Transplanting Seedlings

Transplanting Seedlings:

One of the most valuable lessons that gardeners of all skill levels can understand is how to transplant seedlings. Inside we go over transplanting from top to bottom and make some differentiation for spring and fall transplanting.


What Seeds Should Be Started Indoors

I prefer to start almost all seeds indoors to cut down on the pest issues with seedlings. Though practically, not all seeds are a good fit for transplanting. Here are a few observations that can help you determine which seeds to start indoors.

Climate — if you have a short growing season, many of the plants will need indoor starting. Warm-loving plants such as squash, peppers, eggplant, tomatoes, etc., will need an early start indoors.

Cool-loving crops such as kale, cabbage, broccoli can be planted indoors or sown directly. The trick with cold-weather plants is soil temperature. Most will not germinate unless the soil is above 40°F.

Seed Packet Instructions — If the seed packet instructions tell you to plant after the last average frost date, these seeds are an excellent candidate to start indoors.

Root vegetables are generally sown where they will grow. Peas, beets, carrots, and the like all have long tap roots that do not like to be disturbed. If you have problems growing roots or low germination, you can plant them in peat pots and then plant the pot. You can also try structures such as cold frames or cloche to protect the seedling until they are hardy enough to thrive on their own.


When to transplant seedlings

Transplant after the last threat of frost is gone. The size of the seedlings will vary by plant type. Generally, you want seedlings to have 2-4 sets of leaves, not counting the very bottom set, which is their sprouting leaves. In terms of size, aim for 3" tall. 4" is a good height if you have a longer growing season.

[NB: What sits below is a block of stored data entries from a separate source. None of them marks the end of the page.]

Relaxed structures: GaAs/Al0.875Ga0.125As0.8125Sb0.1875 on GaAs(001)

Each layer is strained to the substrate's lattice, and an alloy is one quasirandom cell.

A superlattice of the two layers (Al20As43Ga28Sb5), relaxed in r2SCAN:
96
Lattice="7.9917 0 0 0 7.9917 0 0 0 34.515" pbc="T T T"
Ga 7.989 0.005 0.638
Ga 4.005 0.088 0.727
Ga 0.027 3.992 0.676
Ga 3.973 3.915 0.761
As 1.979 0.02 2.098
As 6.018 0.022 2.104
As 1.978 3.978 2.148
As 6.016 3.978 2.104
Ga 6.022 2 3.54
Ga 1.996 6.006 3.514
Ga 5.997 5.995 3.501
Ga 1.973 1.988 3.553
As 4 1.995 4.927
As 3.999 5.998 4.921
As 7.99 5.998 4.93
As 7.99 1.995 4.977
Ga 3.998 0 6.342
Ga 3.996 3.998 6.338
Ga 0.001 4.007 6.359
Ga 7.99 7.982 6.364
As 2.003 4 7.764
As 5.99 4 7.763
As 2.003 7.988 7.764
As 5.989 7.988 7.763
Ga 1.999 1.998 9.176
Ga 5.993 1.996 9.171
Ga 2.001 5.995 9.181
Ga 5.991 5.997 9.176
As 3.999 1.994 10.588
As 7.988 1.994 10.588
As 3.999 5.998 10.588
As 7.988 5.998 10.589
Ga 0.001 0 12.013
Ga 4.006 3.998 11.988
Ga 7.98 3.996 11.994
Ga 3.994 7.989 12.007
As 2.001 4 13.375
As 5.989 3.999 13.422
As 2.003 7.987 13.427
As 5.988 7.988 13.425
Ga 2.009 2.027 14.799
Ga 5.982 1.997 14.833
Ga 1.998 5.963 14.817
Ga 5.992 5.995 14.848
As 0.015 2.017 16.204
As 3.98 2.013 16.254
As 0.014 5.974 16.252
As 3.979 5.975 16.258
Al 0.095 0.024 17.595
Al 3.892 7.99 17.641
Ga 4.003 3.995 17.712
Al 7.982 3.97 17.668
As 1.972 0.029 19.141
Sb 6.01 0.024 19.141
As 1.972 3.971 19.09
As 6.018 3.963 19.142
Al 1.905 5.968 20.482
Al 1.989 2.033 20.586
Ga 6.094 5.904 20.611
Al 5.994 2.092 20.716
As 0.038 2.035 22.079
As 3.952 2.051 22.073
As 0.054 5.952 22.07
Sb 3.964 5.964 22.062
Al 0.095 7.989 23.446
Al 3.888 0.107 23.53
Al 3.984 3.912 23.648
Al 0.022 3.992 23.557
As 1.971 0.011 25.025
Sb 6.008 0.008 25.016
As 1.98 3.983 25.02
As 6.019 3.979 25.02
Al 1.997 5.971 26.434
Al 1.984 2.017 26.45
Al 5.995 5.891 26.541
Al 6.009 2.091 26.558
As 0.038 2.035 27.913
As 3.962 2.029 27.912
As 0.037 5.954 27.914
As 3.959 5.954 27.911
Al 0.089 0.011 29.262
Al 3.9 7.986 29.284
Al 0.028 3.98 29.379
Ga 3.967 3.994 29.401
As 1.98 0.025 30.792
Sb 6.003 0.016 30.805
As 1.98 3.975 30.838
As 6.012 3.964 30.794
Al 1.906 6.005 32.186
Al 1.997 1.994 32.285
Ga 6.088 5.892 32.274
Al 5.989 2.095 32.369
As 0.019 2.017 33.741
As 0.029 5.975 33.742
Sb 3.982 5.98 33.747
As 3.974 2.019 33.754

Weather-wise, you should transplant seedlings on a warm day. You can use row covers to help protect the seedlings from direct sun and cool nights.


Hardening Off Plants

"Hardening off" transplants before planting them is critical. Hardening off exposes the seedlings to their outdoor environment. You can move the flats of seedlings to a covered area if the nighttime temperature is above freezing. It is good if they get some shelter from the sun and also from the cool outdoor weather. The process can take about a week.


How to Prep the Garden for Transplanting

The first step is to prepare the soil. Make sure the ground is worked, and the soil is soft and fluffy. If you are doing a no-till garden, you can prepare the spot for each seedling by digging a small hole and adding fertilizer or compost to amend the soil.

The hole should be twice as wide as the width of the pot or container in which they are growing. If grown in a flat, make the hole about 3x3" wide. Dig the soil down at least six inches. If adding fertilizer to the hole, be sure to water it in for a good week before transplanting. One trick to helping seedlings to thrive is to water the spot where they will go 1-2 weeks ahead of time. The added water will bring the soil to life, and healthy soil means healthy seedlings.


How to Prep the Plant for Transplanting

  1. Gently tip the plant out of the pot; if using a tray, lift out a segment of soil with many seedlings in it.
  2. Look at the roots to make sure they are not bunched. If they are, tease them gently to loosen them up a bit.
  3. Make sure you have prepared the holes for the seedlings and then once the roots are ready, place the plant in the hole.
  4. Firm the soil around the stem just above the root line.
  5. Water gently for the next few days, making sure the soil stays moist but not soggy. Use a fine holed water can and try to water the ground rather than the seedling.


When to Plant the Pot Too

Plant the pot anytime the seedling has a fragile root system or if the plant has a delicate stem, such as a bean seedling.

Most seedlings that are 3-4 inches tall will not need a pot; they can go directly into the ground. However, smaller seedlings may need the pot. You could transplant them pot and all into the ground to acclimate the seedlings and then remove them from the pot and transplant when they stabilize.

Tip: Use a row cover to protect them until they begin to grow. Another good tip is to water seedlings separately from your general garden and do so gently to protect their stems from the water. Row cover also protects seedlings from insect pests, and that is a huge plus.